British ice cream manufacturer Antonio Federici has hit the news headlines again with a new print advertising campaign banned because of religious sensitivities. The 2010 campaign for Gelato Italiano shows a heavily pregnant woman dressed as a nun standing in a church holding a tub of ice cream, with the text, “Immaculately Conceived … ICE CREAM IS OUR RELIGION”. In another ad from the campaign two male priests are poised for a kiss with ice cream, with the text, “We believe in salivation”. The campaign follows on from the equally controversial 2009 “Submit to Temptation” series featuring a priest and nun getting intimate with each other while holding Antonio Federici ice cream.
In a statement to the UK’s Advertising Standards Authority, Antonio Federici said the idea of “conception” represented the development of their ice cream. They said their decision to use religious imagery stemmed from their strong feelings towards their product (they cited the text “ICE CREAM IS OUR RELIGION”) and also from their wish to comment on and question, using satire and gentle humour, the relevance and hypocrisy of religion and the attitudes of the church to social issues. They believed the small number of complaints the ASA had received represented a very small proportion of the readership of the publications. They did not believe offence had been so deeply felt as to affect their right, as marketers, to free expression and that offence caused to a small minority should not affect the ability of the wider public to see their ad. They believed that, as a form of art and self-expression, advertising should be challenging and often iconoclastic.
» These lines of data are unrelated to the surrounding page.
Relaxed structures: I-42d MgGeP2(110) on P-3m1 Ho2O2Se(0001)

2 cells of MgGeP2(110) on 7 of Ho2O2Se(0001), with [1-1-1] along [1-100]; the film is strained by +2.9% and −1.7% in the plane and −0.2% along its normal. The learned potential PET-MAD placed the film on the substrate, for up to three pairs of terminations. DFT then relaxed up to 6 Å on each side of the interface, with the rest of the substrate held and the rest of the film rigid, and the same atoms of each slab alone.

The interface (18 Ge, 42 Ho, 18 Mg, 42 O, 36 P and 21 Se atoms), relaxed in r2SCAN+rVV10:
177
Lattice="0 6.5639 0 -13.2638 -3.282 0 0 0 51.2" pbc="T T F"
O -9.474 -1.094 6.849
O -5.684 -1.094 6.849
O -11.369 2.188 6.849
O -7.579 2.188 6.849
O -3.79 2.188 6.849
O 0 2.188 6.849
O -1.895 5.47 6.849
Ho -11.37 -2.189 7.424
Ho -9.476 1.093 7.424
Ho -5.686 1.093 7.424
Ho -1.896 1.093 7.424
Ho -7.581 4.375 7.424
Ho -3.791 4.375 7.424
Ho -0.001 4.375 7.424
Se -11.37 0.002 9.424
Se -7.58 0.002 9.424
Se -3.79 0.002 9.424
Se -0.001 0.002 9.424
Se -9.475 3.284 9.424
Se -5.685 3.284 9.424
Se -1.895 3.284 9.424
Ho -9.478 -1.096 11.424
Ho -5.689 -1.095 11.424
Ho -11.373 2.187 11.424
Ho -7.583 2.187 11.424
Ho -3.794 2.187 11.424
Ho -0.004 2.187 11.424
Ho -1.899 5.468 11.424
O -11.369 -2.188 12.005
O -9.474 1.094 12.005
O -5.684 1.094 12.005
O -1.895 1.094 12.005
O -7.579 4.376 12.005
O -3.79 4.376 12.005
O 0 4.376 12.005
O -9.474 -1.094 13.697
O -5.684 -1.094 13.697
O -11.369 2.188 13.697
O -7.579 2.188 13.697
O -3.79 2.188 13.697
O 0 2.188 13.697
O -1.895 5.47 13.697
Ho -11.369 -2.188 14.259
Ho -9.474 1.094 14.259
Ho -5.684 1.094 14.259
Ho -1.895 1.094 14.259
Ho -7.579 4.376 14.259
Ho -3.79 4.376 14.259
Ho 0 4.376 14.259
Se -11.369 0 16.223
Se -7.579 0 16.223
Se -3.79 0 16.223
Se 0 0 16.223
Se -9.474 3.282 16.223
Se -5.684 3.282 16.223
Se -1.895 3.282 16.223
Ho -9.474 -1.094 18.188
Ho -5.684 -1.094 18.188
Ho -11.369 2.188 18.188
Ho -7.579 2.188 18.188
Ho -3.79 2.188 18.188
Ho 0 2.188 18.188
Ho -1.895 5.47 18.188
O -11.369 -2.188 18.75
O -9.474 1.094 18.75
O -5.684 1.094 18.75
O -1.895 1.094 18.75
O -7.579 4.376 18.75
O -3.79 4.376 18.75
O 0 4.376 18.75
O -9.474 -1.094 20.441
O -5.684 -1.094 20.441
O -11.369 2.188 20.441
O -7.579 2.188 20.441
O -3.79 2.188 20.441
O 0 2.188 20.441
O -1.895 5.47 20.441
Ho -11.364 -2.191 21.006
Ho -9.47 1.099 21.005
Ho -5.698 1.089 21.003
Ho -1.893 1.095 21.005
Ho -7.579 4.385 21.006
Ho -3.786 4.367 20.993
Ho 0 4.379 20.999
Se -9.442 3.295 22.947
Se -3.81 -0.098 22.956
Se -7.593 0.045 22.965
Se -11.379 0.053 22.995
Se -5.665 3.271 22.972
Se -1.885 3.342 22.993
Se -0.019 6.536 22.959
Ho -3.816 2.037 24.834
Ho -11.321 2.34 24.843
Ho -13.261 -1.163 24.903
Ho -9.477 -1.057 24.946
Ho -5.721 -1.136 24.943
Ho -7.511 2.25 25.035
O -1.893 1.084 25.145
Ho -2.014 5.493 25.061
O -11.335 -2.143 25.325
O -7.616 4.479 25.288
O -5.701 0.973 25.403
O -9.489 1.297 25.691
O -3.701 4.127 25.764
O -0.05 4.449 25.771
P -12.729 1.741 27.33
Ge -0.344 0.799 27.551
Mg -10.047 1.262 27.615
P -6.337 3.056 27.616
P -2.802 0.671 27.654
Mg -3.817 3.357 27.671
P -9.362 -1.181 27.881
Ge -7.141 -1.567 28.296
P -6.02 -0.125 29.615
Mg -0.274 3.865 29.586
P -12.744 -1.843 29.654
Ge -3.623 -0.176 29.66
Ge -10.434 -1.961 29.788
P -2.848 4.194 29.829
Mg -7.091 2.155 29.858
P -9.651 2.413 29.862
P -2.966 0.85 31.642
P -9.588 -0.853 31.655
Ge -3.643 3.056 31.734
Mg -7.046 -1.088 31.782
Mg -0.43 0.527 31.788
Ge -10.341 1.335 31.796
P -12.678 1.48 31.858
P -6.011 3.17 31.892
P -9.346 2.329 33.668
P -2.714 3.969 33.668
Mg -10.34 -1.908 33.8
Mg -3.708 -0.267 33.8
Ge -6.998 2.199 33.781
Ge -0.366 3.84 33.781
P -12.893 -1.636 33.909
P -6.261 0.005 33.909
P -12.893 1.644 35.698
P -6.261 3.285 35.698
Ge -6.999 -1.086 35.824
Ge -0.367 0.555 35.824
Mg -10.339 1.379 35.806
Mg -3.707 3.02 35.806
P -9.348 -0.951 35.936
P -2.716 0.691 35.936
P -12.662 -1.774 37.721
P -6.03 -0.133 37.721
Ge -10.314 -1.904 37.835
Ge -3.682 -0.263 37.835
Mg -7.024 2.194 37.854
Mg -0.392 3.835 37.854
P -9.577 2.466 37.963
P -2.945 4.107 37.963
P -9.592 -0.831 39.781
P -2.961 0.81 39.781
Mg -7.016 -1.077 39.857
Mg -0.385 0.564 39.857
Ge -10.335 1.37 39.861
Ge -3.704 3.011 39.861
P -12.685 1.499 40.004
P -6.053 3.14 40.004
P -9.363 2.334 41.744
P -2.731 3.975 41.744
Ge -7.016 2.188 41.925
Ge -0.384 3.829 41.925
Mg -10.328 -1.908 42.01
Mg -3.696 -0.267 42.01
P -12.879 -1.645 42.066
P -6.247 -0.004 42.066
Ge -7.434 -1.32 43.514
Ge -0.802 0.321 43.514
Mg -10.511 1.118 43.628
Mg -3.879 2.759 43.628
P -13.076 1.554 43.944
P -6.444 3.195 43.944
P -9.476 -1.083 44.293
P -2.844 0.558 44.293

The strained slab of I-42d MgGeP2(110) alone (18 Ge, 18 Mg and 36 P atoms), relaxed in r2SCAN+rVV10:
72
Lattice="0 6.5639 0 -13.2638 -3.282 0 0 0 30.24" pbc="T T F"
P -12.993 1.514 6.635
P -6.362 3.155 6.635
P -9.39 -1.15 7.02
P -2.758 0.491 7.02
Mg -10.563 1.145 7.298
Mg -3.931 2.786 7.298
Ge -7.116 -1.518 7.44
Ge -0.483 0.123 7.44
P -12.667 -1.724 8.871
P -6.035 -0.084 8.871
Ge -10.309 -1.915 9.013
Ge -3.678 -0.274 9.013
Mg -7.032 2.254 8.955
Mg -0.4 3.895 8.955
P -9.574 2.454 9.193
P -2.941 4.095 9.193
P -9.578 -0.829 10.953
P -2.947 0.813 10.953
Mg -7.019 -1.054 11.058
Mg -0.388 0.588 11.058
Ge -10.317 1.368 11.102
Ge -3.685 3.01 11.102
P -12.671 1.509 11.166
P -6.038 3.149 11.166
P -9.346 2.345 12.979
P -2.714 3.986 12.979
Mg -10.34 -1.892 13.112
Mg -3.708 -0.251 13.112
Ge -6.997 2.215 13.092
Ge -0.365 3.856 13.092
P -12.892 -1.62 13.22
P -6.26 0.021 13.22
P -12.892 1.66 15.009
P -6.26 3.301 15.009
Ge -6.999 -1.07 15.135
Ge -0.367 0.571 15.135
Mg -10.339 1.395 15.118
Mg -3.707 3.036 15.118
P -9.348 -0.934 15.247
P -2.716 0.707 15.247
P -12.662 -1.758 17.032
P -6.03 -0.117 17.032
Ge -10.313 -1.888 17.146
Ge -3.681 -0.247 17.146
Mg -7.024 2.211 17.165
Mg -0.392 3.852 17.165
P -9.576 2.482 17.274
P -2.944 4.123 17.274
P -9.592 -0.815 19.092
P -2.96 0.826 19.092
Mg -7.016 -1.061 19.168
Mg -0.384 0.58 19.168
Ge -10.335 1.386 19.172
Ge -3.703 3.027 19.172
P -12.685 1.515 19.315
P -6.053 3.156 19.315
P -9.363 2.35 21.055
P -2.731 3.991 21.055
Ge -7.015 2.204 21.236
Ge -0.383 3.845 21.236
Mg -10.328 -1.892 21.321
Mg -3.696 -0.251 21.321
P -12.878 -1.629 21.377
P -6.247 0.013 21.377
Ge -7.434 -1.304 22.825
Ge -0.802 0.337 22.825
Mg -10.511 1.134 22.939
Mg -3.879 2.775 22.939
P -13.075 1.57 23.255
P -6.443 3.211 23.255
P -9.475 -1.067 23.604
P -2.843 0.574 23.604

The ASA in its adjudication noted that the CAP Code stated that ads “should contain nothing that is likely to cause serious or widespread offence. Particular care should be taken to avoid causing offence on the grounds of race, religion, sex, sexual orientation or disability. Compliance with the Code will be judged on the context, medium, audience, product and prevailing standards of decency”. The ASA considered the use of a nun pregnant through immaculate conception was likely to be seen as a distortion and mockery of the beliefs of Roman Catholics. The campaign was banned on the basis that using such an image in a light hearted way to advertise ice cream was likely to cause serious offence to readers, particularly those who practised the Roman Catholic faith.